Due to the severe Nordic winters and relatively short growing season, Sweden relies heavily on imported food and agricultural products. In 2008, imports of agricultural, fish and forestry products totaled US$ 18,927 million, which accounted for 2 percent of the Swedish total import value. Agricultural products in Sweden are subject to the EU standard import licensing system, EU-wide quotas, import taxes and other provisions required of European member states. Sweden has maintained the right to continue some of its pre-EU membership food safety standards during a transitional period. Most of these national standards are tougher than those of the EU. For example, within the dairy, livestock and poultry sector, Sweden maintains what is essentially a zero tolerance for salmonella. In all other respects, Sweden conforms to EU regulations.

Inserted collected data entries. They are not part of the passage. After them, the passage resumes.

As 4.569 7.65 -4.148
Si 6.056 -8.955 -2.884
Mg 3.026 -5.95 -2.887
Si 11.916 -2.997 -2.858
Mg 2.977 0.053 -2.862
Mg 9.058 -5.898 -2.834
Si 6.021 -2.924 -2.809
Si 11.899 2.967 -2.775
Si 6.211 3.086 -2.783
Mg 6.245 0.448 -2.656
Mg 8.987 5.869 -2.69
Mg 9.064 -0.064 -2.526
As 10.585 -7.595 -1.476
As 7.389 -4.344 -1.503
As 10.691 -1.654 -1.363
As 4.728 -1.463 -1.438
As 1.406 1.578 -1.4
As 10.453 4.145 -1.371
Sn 8.353 2.649 -0.339
Sn 2.939 -2.896 -0.067
Mg 5.975 -5.927 0.012
Mg 11.832 5.922 -0.025
Sn 9.006 -3.017 0.078
Mg 6.411 0.008 0.135
Mg 11.857 0.152 0.081
As 10.172 1.469 1.485
As 10.37 -4.674 1.562
As 7.664 -1.511 1.729
Si 9.061 0 2.895

Mg in place of one As atom (As23Mg13Si6Sn6, charge -3), relaxed in r2SCAN+rVV10:
48
Lattice="2.99 -8.9701 -5.6442 2.99 8.9701 -5.6442 8.9701 -2.99 5.6442" pbc="T T T"
Mg 5.774 -3.046 -8.724
As 4.309 -1.367 -7.322
As 7.505 -4.391 -7.225
As 10.371 -1.362 -7.094
As 7.635 1.452 -7.112
As 4.437 4.612 -7.131
Sn 5.871 0.043 -5.801
Sn 6.094 -5.958 -5.68
Mg 3.065 -2.997 -5.73
Sn 5.981 6.03 -5.566
Mg 9.007 -2.98 -5.549
As 10.822 -4.391 -4.431
As 4.664 -4.339 -4.162
As 4.567 1.698 -4.192
As 7.423 -7.559 -4.071
As 7.36 -1.459 -4.118
As 13.365 -1.541 -4.108
As 10.669 1.715 -4.085
As 7.403 4.448 -4.054
As 4.581 7.658 -4.085
Mg 9.232 -5.874 -3.034
Si 11.828 -2.94 -2.934
Si 6.017 -8.934 -2.764
Mg 3.044 -5.933 -2.826
Si 6.043 -2.975 -2.806
Mg 2.97 0.027 -2.85
Mg 9.153 0.201 -2.592
Mg 6.194 0.407 -2.564
Si 6.052 3.094 -2.638
Mg 9.078 5.779 -2.48
As 10.665 -7.602 -1.568
As 7.451 -4.41 -1.553
As 4.69 -1.56 -1.445
As 10.654 -1.55 -1.429
As 1.422 1.55 -1.401
As 10.564 4.077 -1.208
Sn 7.778 2.068 -0.866
Sn 9.016 -8.875 0.009
Sn 9.012 -2.971 0.027
Mg 11.869 5.93 -0.015
Mg 6.026 -5.904 0.081
Mg 11.858 0.171 0.093
Mg 6.152 -0.027 0.295
As 10.031 1.452 1.318
As 10.469 -4.628 1.452
As 7.629 -1.554 1.736
Si 9.127 -0.033 2.813
Si 9.031 -5.829 2.934

Mg in place of one As atom (As23Mg13Si6Sn6, charge +2, atomic moments summing to 0.5 μB), loosely relaxed in r2SCAN+rVV10:
48
Lattice="2.99 -8.9701 -5.6442 2.99 8.9701 -5.6442 8.9701 -2.99 5.6442" pbc="T T T"
Mg 6.055 -3.08 -8.473
Si 8.965 0.04 -8.386
As 4.431 -1.496 -7.155
As 7.578 1.468 -7.147
As 4.388 4.692 -7.128
As 10.279 -1.347 -6.97
Sn 5.93 0.06 -5.715
Sn 5.899 -6.023 -5.56
Mg 8.758 -3.068 -5.639
Mg 14.797 -3.053 -5.514
Mg 2.962 -2.902 -5.535
As 10.548 -4.32 -4.157
As 4.457 1.622 -4.236
As 4.649 -4.235 -4.11
As 10.453 1.64 -4.052
As 7.329 4.429 -4.125
As 4.593 7.624 -4.054
As 7.374 -7.527 -4.031
As 13.301 -1.52 -4.034
As 7.385 -1.327 -3.973
Mg 10.026 -1.079 -3.869
Si 5.914 2.952 -2.977
Mg 3.012 -5.855 -2.805
Mg 8.954 -5.861 -2.769
Si 12.013 -3.07 -2.758
Si 6.01 -2.865 -2.75
Mg 2.89 0.051 -2.798
Mg 8.031 1.141 -2.709
Si 11.868 3.04 -2.719
Mg 8.906 5.973 -2.676
As 10.631 -7.471 -1.504
As 7.335 -4.288 -1.466
As 4.649 -1.424 -1.49
As 4.597 4.201 -1.478
As 10.628 -1.664 -1.442
As 1.268 1.536 -1.37
As 10.413 4.273 -1.359
Mg 11.888 0.14 -0.053
Sn 9.034 -8.838 -0.023
Mg 5.95 -5.884 0.002
Sn 2.999 -2.845 0.004
Sn 8.715 2.708 -0.031
Sn 8.914 -2.936 0.071
Mg 6.02 0.104 0.135
As 10.249 -4.579 1.573
As 7.529 -1.353 1.612
As 10.319 1.368 1.592
Si 8.982 -0.019 2.908

Mg in place of one As atom (As23Mg13Si6Sn6, charge +4, atomic moments summing to 0.4 μB), relaxed in r2SCAN+rVV10:
48
Lattice="2.99 -8.9701 -5.6442 2.99 8.9701 -5.6442 8.9701 -2.99 5.6442" pbc="T T T"
Relaxed structures: P-3m1 CaMg2Sb2(0001) on F-43m AgI(111)B

4 cells of CaMg2Sb2(0001) on 4 of AgI(111)B, with [1-210] along [10-1]; the film is strained by −1.0% and −1.0% in the plane and +0.7% along its normal. The learned potential PET-MAD placed the film on the substrate, for up to three pairs of terminations. DFT then relaxed up to 6 Å on each side of the interface, with the rest of the substrate held and the rest of the film rigid, and the same atoms of each slab alone.

The interface (24 Ag, 12 Ca, 24 I, 24 Mg and 24 Sb atoms), relaxed in r2SCAN+rVV10:
108
Lattice="9.2098 0 0 -4.6049 7.9759 0 0 0 56" pbc="T T F"
I 6.871 2.303 6.879
I 2.266 2.482 6.933
I 0.183 6.131 6.859
I 4.416 6.168 6.88
Ag 4.435 0.828 7.417
Ag 0.077 0.861 7.536
Ag -2.313 5.095 7.57
Ag 2.315 1.248 9.475
Ag 6.909 1.225 9.492
Ag -0.002 5.237 9.51
Ag 4.601 5.226 9.505
I 0 2.659 10.614
I 4.605 2.659 10.614
I -2.302 6.647 10.614
I 2.302 6.647 10.614
Ag 0 2.659 13.434
Ag 4.605 2.659 13.434
Ag -2.302 6.647 13.434
Ag 2.302 6.647 13.434
I 0 0 14.374
I 4.605 0 14.374
I -2.302 3.988 14.374
I 2.302 3.988 14.374
Ag 0 0 17.194
Ag 4.605 0 17.194
Ag -2.302 3.988 17.194
Ag 2.302 3.988 17.194
I 2.302 1.329 18.134
I 6.907 1.329 18.134
I 0 5.317 18.134
I 4.605 5.317 18.134
Ag 2.302 1.329 20.953
Ag 6.907 1.329 20.953
Ag 0 5.317 20.953
Ag 4.605 5.317 20.953
I 4.608 2.659 21.875
I -2.301 6.644 21.875
I 2.307 6.644 21.873
I 0.003 2.656 21.997
Ag 4.615 2.668 24.686
Ag -2.288 6.634 24.687
Ag 2.332 6.624 24.684
Ag 0.003 2.643 24.899
I 0.024 7.969 25.576
I 2.347 3.995 25.675
I 6.88 4.003 25.677
I 4.623 7.915 25.674
Ag 0.008 2.644 28.424
Mg 0.01 7.96 28.453
Mg 2.426 4.045 28.618
Mg 6.791 4.045 28.621
Mg 4.609 7.825 28.618
Sb 2.322 1.308 29.44
Sb 6.903 1.315 29.45
Sb 0.002 5.314 29.45
Sb 4.609 5.305 29.644
Ca 4.608 2.645 31.403
Ca -2.298 6.635 31.403
Ca 2.304 6.635 31.402
Ca 0.004 2.646 31.517
Sb 2.31 3.978 33.292
Sb 6.907 3.978 33.293
Sb 0.004 7.963 33.262
Sb 4.609 7.959 33.292
Mg 2.306 1.317 34.226
Mg 6.911 1.317 34.226
Mg 0.004 5.305 34.226
Mg 4.608 5.305 34.226
Mg 2.306 3.975 36.197
Mg 6.911 3.975 36.197
Mg 0.004 7.963 36.197
Mg 4.609 7.963 36.197
Sb 2.306 1.317 37.139
Sb 6.911 1.317 37.139
Sb 0.004 5.305 37.139
Sb 4.609 5.305 37.139
Ca 0.004 2.646 39.006
Ca 4.609 2.646 39.006
Ca -2.299 6.634 39.006
Ca 2.306 6.634 39.006
Sb 2.306 3.975 40.874
Sb 6.911 3.975 40.874
Sb 0.004 7.963 40.874
Sb 4.609 7.963 40.874
Mg 2.306 1.317 41.816
Mg 6.911 1.317 41.816
Mg 0.004 5.305 41.816
Mg 4.608 5.305 41.816
Mg 2.306 3.975 43.786
Mg 6.911 3.975 43.786
Mg 0.004 7.963 43.786
Mg 4.609 7.963 43.786
Sb 2.306 1.317 44.728
Sb 6.911 1.317 44.728
Sb 0.004 5.305 44.728
Sb 4.609 5.305 44.728
Ca 0.004 2.65 46.57
Ca 4.609 2.65 46.57
Ca -2.298 6.638 46.57
Ca 2.306 6.638 46.57
Sb 2.303 3.976 48.533
Sb 6.908 3.976 48.533
Sb 0.001 7.964 48.533
Sb 4.606 7.964 48.533
Mg 2.301 1.317 49.161
Mg 6.906 1.317 49.161
Mg -0.001 5.305 49.161
Mg 4.604 5.305 49.161

The strained slab of P-3m1 CaMg2Sb2(0001) alone (12 Ca, 24 Mg and 24 Sb atoms), relaxed in r2SCAN+rVV10:
60
Lattice="9.2098 0 0 -4.6049 7.9759 0 0 0 33.6" pbc="T T F"
Mg 2.305 3.977 6.646
Mg 6.91 3.977 6.646
Mg 0.002 7.965 6.646
Mg 4.607 7.965 6.646
Sb 2.306 1.317 7.276
Sb 6.911 1.317 7.276
Sb 0.004 5.305 7.276
Sb 4.609 5.305 7.276
Ca 0.006 2.643 9.239
Ca 4.611 2.643 9.239
Ca -2.297 6.631 9.239
Ca 2.308 6.631 9.239
Sb 2.307 3.971 11.082
Sb 6.912 3.971 11.082
Sb 0.004 7.959 11.082
Sb 4.609 7.959 11.082
Mg 2.306 1.314 12.019
Mg 6.911 1.314 12.019
Mg 0.004 5.302 12.019
Mg 4.608 5.302 12.019
Mg 2.306 3.972 13.989
Mg 6.911 3.972 13.989
Mg 0.004 7.96 13.989
Mg 4.609 7.96 13.989
Sb 2.306 1.314 14.931
Sb 6.911 1.314 14.931
Sb 0.004 5.302 14.931
Sb 4.609 5.302 14.931
Ca 0.004 2.643 16.798
Ca 4.609 2.643 16.798
Ca -2.299 6.631 16.798
Ca 2.306 6.631 16.798
Sb 2.306 3.972 18.666
Sb 6.911 3.972 18.666
Sb 0.004 7.96 18.666
Sb 4.608 7.96 18.666
Mg 2.306 1.314 19.608
Mg 6.911 1.314 19.608
Mg 0.004 5.302 19.608
Mg 4.608 5.302 19.608
Mg 2.306 3.972 21.578
Mg 6.911 3.972 21.578
Mg 0.004 7.96 21.578
Mg 4.609 7.96 21.578
Sb 2.306 1.314 22.521
Sb 6.911 1.314 22.521
Sb 0.004 5.302 22.521
Sb 4.609 5.302 22.521
Ca 0.004 2.647 24.362
Ca 4.609 2.647 24.362
Ca -2.299 6.635 24.362
Ca 2.306 6.635 24.362
Sb 2.303 3.973 26.326
Sb 6.908 3.973 26.326
Sb 0.001 7.961 26.326
Sb 4.606 7.961 26.326
Mg 2.301 1.314 26.954
Mg 6.906 1.314 26.954
Mg -0.001 5.302 26.954
Mg 4.603 5.302 26.954

The interface (24 Ag, 12 Ca, 24 I, 24 Mg and 24 Sb atoms), relaxed in r2SCAN+rVV10:
108
Lattice="9.2098 0 0 -4.6049 7.9759 0 0 0 60.48" pbc="T T F"
I -0.643 5.517 7.761
Ag 0.673 6.465 9.786
I 4.343 3.418 11.517
I -2.132 7.249 11.536
I -0.057 3.746 11.619
I 2.329 7.586 11.586
Ag 1.876 1.879 12.012
Ag 6.828 2.365 12.236
Ag 4.642 6.099 12.282
Ag 0 2.659 14.293
Ag 4.605 2.659 14.293
Ag -2.302 6.647 14.293
Ag 2.302 6.647 14.293
I 0 0 15.233
I 4.605 0 15.233
I -2.302 3.988 15.233
I 2.302 3.988 15.233
Ag 0 0 18.053
Ag 4.605 0 18.053
Ag -2.302 3.988 18.053
Ag 2.302 3.988 18.053
I 2.302 1.329 18.993
I 6.907 1.329 18.993
I 0 5.317 18.993
I 4.605 5.317 18.993
Ag 2.302 1.329 21.813
Ag 6.907 1.329 21.813
Ag 0 5.317 21.813
Ag 4.605 5.317 21.813
I 0 2.659 22.753
I 4.605 2.659 22.753
I -2.302 6.647 22.753
I 2.302 6.647 22.753
Ag 0.017 2.443 25.568
Ag -2.2 6.378 25.574
Ag 2.191 6.571 25.595
Ag 4.644 2.693 25.68
I 4.641 7.742 26.316
I -0.057 7.942 26.444
I -2.153 3.841 26.681
I 2.16 3.956 26.67
Ag 0.426 4.826 28.81
Ag 4.612 7.702 29.275
I 6.731 0.987 29.546
I 2.436 1.106 29.547
I 4.659 4.903 29.558
Ag -0.186 7.069 30.342
Ag -1.825 4.629 30.389
Mg 0.386 4.892 32.029
Mg 7.134 0.956 32.241
Mg 2.451 0.984 32.271
Mg 4.758 4.998 32.284
Sb -2.041 3.686 33.12
Sb 0.179 7.558 33.177
Sb 2.505 3.627 33.282
Sb 4.784 7.632 33.277
Ca 4.812 2.313 34.95
Ca 0.198 2.313 34.997
Ca -2.122 6.297 34.995
Ca 2.498 6.289 35.005
Sb 2.508 0.981 36.88
Sb 7.095 0.985 36.873
Sb 0.19 4.969 36.889
Sb 4.804 4.958 36.882
Mg 2.496 3.639 37.803
Mg 7.1 3.639 37.803
Mg 0.193 7.627 37.803
Mg 4.798 7.627 37.803
Mg 2.496 0.98 39.774
Mg 7.101 0.98 39.774
Mg 0.193 4.968 39.774
Mg 4.798 4.968 39.774
Sb 2.496 3.639 40.716
Sb 7.101 3.639 40.716
Sb 0.193 7.627 40.716
Sb 4.798 7.627 40.716
Ca 0.193 2.31 42.583
Ca 4.798 2.31 42.583
Ca -2.109 6.298 42.583
Ca 2.496 6.298 42.583
Sb 2.496 0.98 44.451
Sb 7.101 0.98 44.451
Sb 0.193 4.968 44.451
Sb 4.798 4.968 44.451
Mg 2.496 3.639 45.393
Mg 7.1 3.639 45.393
Mg 0.193 7.627 45.393
Mg 4.798 7.627 45.393
Mg 2.496 0.98 47.363
Mg 7.101 0.98 47.363
Mg 0.193 4.968 47.363
Mg 4.798 4.968 47.363
Sb 2.496 3.639 48.305
Sb 7.101 3.639 48.305
Sb 0.193 7.627 48.305
Sb 4.798 7.627 48.305
Ca 0.197 2.312 50.147
Ca 4.802 2.312 50.147
Ca -2.106 6.299 50.147
Ca 2.499 6.299 50.147
Sb 2.495 0.983 52.111
Sb 7.099 0.983 52.111
Sb 0.192 4.971 52.111
Sb 4.797 4.971 52.111
Mg 2.493 3.643 52.739
Mg 7.098 3.643 52.739
Mg 0.191 7.631 52.739
Mg 4.795 7.631 52.739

Best prospects: Dried fruits and nuts, wine, beer, seafood, healthy snacks, ethnic foods, organic foods, health and diet foods, convenience foods, frozen juices, rice and rice mixes, processed fruits and vegetables, fresh fruits, confectionery and pet food.
The Swedish consumer is gravitating towards fresher, healthier, more convenient and more nutritious foods. High demands are made on food quality. Swedes are concerned about where products are from and how they were produced. Swedish consumers are moving away from their culinary traditions as they become more open to new and exotic cuisine.